◆ Exercise details ◆
Look through the records below and collect all lines that hold the string "GPAW".

(Records from a data collection)
*** Begin section ***
Relaxed structures: Ge5Si3

In Ge5Si3, one Si atom in 18 (site 1 of 6) was replaced by B, P or Sn. All runs used one cell of 48 atoms, in which the atoms and the lattice relaxed.

Ge5Si3 (P3m1), relaxed in PBEsol (GPAW):
{"group": "P3m1", "cell": {"a": 3.942, "c": 25.887}, "sites": [["Ge", "1a", 0, 0, 0.2021], ["Ge", "1a", 0, 0, 0.5442], ["Ge", "1a", 0, 0, 0.7055], ["Ge", "1a", 0, 0, 0.8], ["Ge", "1b", "1/3", "2/3", 0.1688], ["Ge", "1b", "1/3", "2/3", 0.5772], ["Ge", "1b", "1/3", "2/3", 0.6726], ["Ge", "1c", "2/3", "1/3", 0.3252], ["Ge", "1c", "2/3", "1/3", 0.421], ["Ge", "1c", "2/3", "1/3", 0.8331], ["Si", "1a", 0, 0, 0.0465], ["Si", "1a", 0, 0, 0.2946], ["Si", "1a", 0, 0, 0.4516], ["Si", "1a", 0, 0, 0.9555], ["Si", "1b", "1/3", "2/3", 0.0752], ["Si", "1c", "2/3", "1/3", 0.9268]]}

B substituting for Si (site 1 of 6) in Ge5Si3 (P3m1), 1 in 18, relaxed in PBEsol (GPAW):
{"group": "P31m", "cell": {"a": 6.773, "c": 25.811}, "sites": [["B", "1a", 0, 0, 0.9559], ["Ge", "1a", 0, 0, 0.2012], ["Ge", "1a", 0, 0, 0.5446], ["Ge", "1a", 0, 0, 0.7062], ["Ge", "1a", 0, 0, 0.8002], ["Ge", "2b", "1/3", "2/3", 0.1995], ["Ge", "2b", "1/3", "2/3", 0.5441], ["Ge", "2b", "1/3", "2/3", 0.7092], ["Ge", "2b", "1/3", "2/3", 0.8043], ["Ge", "3c", 0, 0.3305, 0.1652], ["Ge", "3c", 0, 0.3343, 0.5786], ["Ge", "3c", 0, 0.3356, 0.674], ["Ge", "3c", 0, 0.666, 0.3241], ["Ge", "3c", 0, 0.6666, 0.4201], ["Ge", "3c", 0, 0.6723, 0.838], ["Si", "1a", 0, 0, 0.0356], ["Si", "1a", 0, 0, 0.2935], ["Si", "1a", 0, 0, 0.4517], ["Si", "2b", "1/3", "2/3", 0.045], ["Si", "2b", "1/3", "2/3", 0.2924], ["Si", "2b", "1/3", "2/3", 0.4514], ["Si", "2b", "1/3", "2/3", 0.954], ["Si", "3c", 0, 0.3272, 0.0716], ["Si", "3c", 0, 0.7027, 0.932]]}

P substituting for Si (site 1 of 6) in Ge5Si3 (P3m1), 1 in 18, spin-polarized, relaxed in PBEsol (GPAW):
{"group": "P31m", "cell": {"a": 6.834, "c": 25.755}, "sites": [["Ge", "1a", 0, 0, 0.2014], ["Ge", "1a", 0, 0, 0.5446], ["Ge", "1a", 0, 0, 0.7058], ["Ge", "1a", 0, 0, 0.8006], ["Ge", "2b", "1/3", "2/3", 0.2003], ["Ge", "2b", "1/3", "2/3", 0.5444], ["Ge", "2b", "1/3", "2/3", 0.707], ["Ge", "2b", "1/3", "2/3", 0.8023], ["Ge", "3c", 0, 0.3313, 0.8346], ["Ge", "3c", 0, 0.3335, 0.4208], ["Ge", "3c", 0, 0.3338, 0.3244], ["Ge", "3c", 0, 0.6658, 0.6736], ["Ge", "3c", 0, 0.6663, 0.5777], ["Ge", "3c", 0, 0.6685, 0.1674], ["P", "1a", 0, 0, 0.955], ["Si", "1a", 0, 0, 0.0449], ["Si", "1a", 0, 0, 0.2942], ["Si", "1a", 0, 0, 0.4515], ["Si", "2b", "1/3", "2/3", 0.0465], ["Si", "2b", "1/3", "2/3", 0.2934], ["Si", "2b", "1/3", "2/3", 0.4514], ["Si", "2b", "1/3", "2/3", 0.9561], ["Si", "3c", 0, 0.3331, 0.9281], ["Si", "3c", 0, 0.6667, 0.0733]]}

Sn substituting for Si (site 1 of 6) in Ge5Si3 (P3m1), 1 in 18, relaxed in PBEsol (GPAW):
{"group": "P31m", "cell": {"a": 6.855, "c": 25.992}, "sites": [["Ge", "1a", 0, 0, 0.2024], ["Ge", "1a", 0, 0, 0.5436], ["Ge", "1a", 0, 0, 0.7058], ["Ge", "1a", 0, 0, 0.8007], ["Ge", "2b", "1/3", "2/3", 0.204], ["Ge", "2b", "1/3", "2/3", 0.5441], ["Ge", "2b", "1/3", "2/3", 0.7033], ["Ge", "2b", "1/3", "2/3", 0.7971], ["Ge", "3c", 0, 0.3316, 0.6716], ["Ge", "3c", 0, 0.3325, 0.5766], ["Ge", "3c", 0, 0.3358, 0.1706], ["Ge", "3c", 0, 0.6618, 0.8311], ["Ge", "3c", 0, 0.6667, 0.4214], ["Ge", "3c", 0, 0.6672, 0.3259], ["Si", "1a", 0, 0, 0.053], ["Si", "1a", 0, 0, 0.295], ["Si", "1a", 0, 0, 0.4515], ["Si", "2b", "1/3", "2/3", 0.047], ["Si", "2b", "1/3", "2/3", 0.296], ["Si", "2b", "1/3", "2/3", 0.4517], ["Si", "2b", "1/3", "2/3", 0.9556], ["Si", "3c", 0, 0.336, 0.0772], ["Si", "3c", 0, 0.643, 0.9242], ["Sn", "1a", 0, 0, 0.9548]]}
*** End section ***
◆ Result ◆
Ge5Si3 (P3m1), relaxed in PBEsol (GPAW):
B substituting for Si (site 1 of 6) in Ge5Si3 (P3m1), 1 in 18, relaxed in PBEsol (GPAW):
P substituting for Si (site 1 of 6) in Ge5Si3 (P3m1), 1 in 18, spin-polarized, relaxed in PBEsol (GPAW):
Sn substituting for Si (site 1 of 6) in Ge5Si3 (P3m1), 1 in 18, relaxed in PBEsol (GPAW):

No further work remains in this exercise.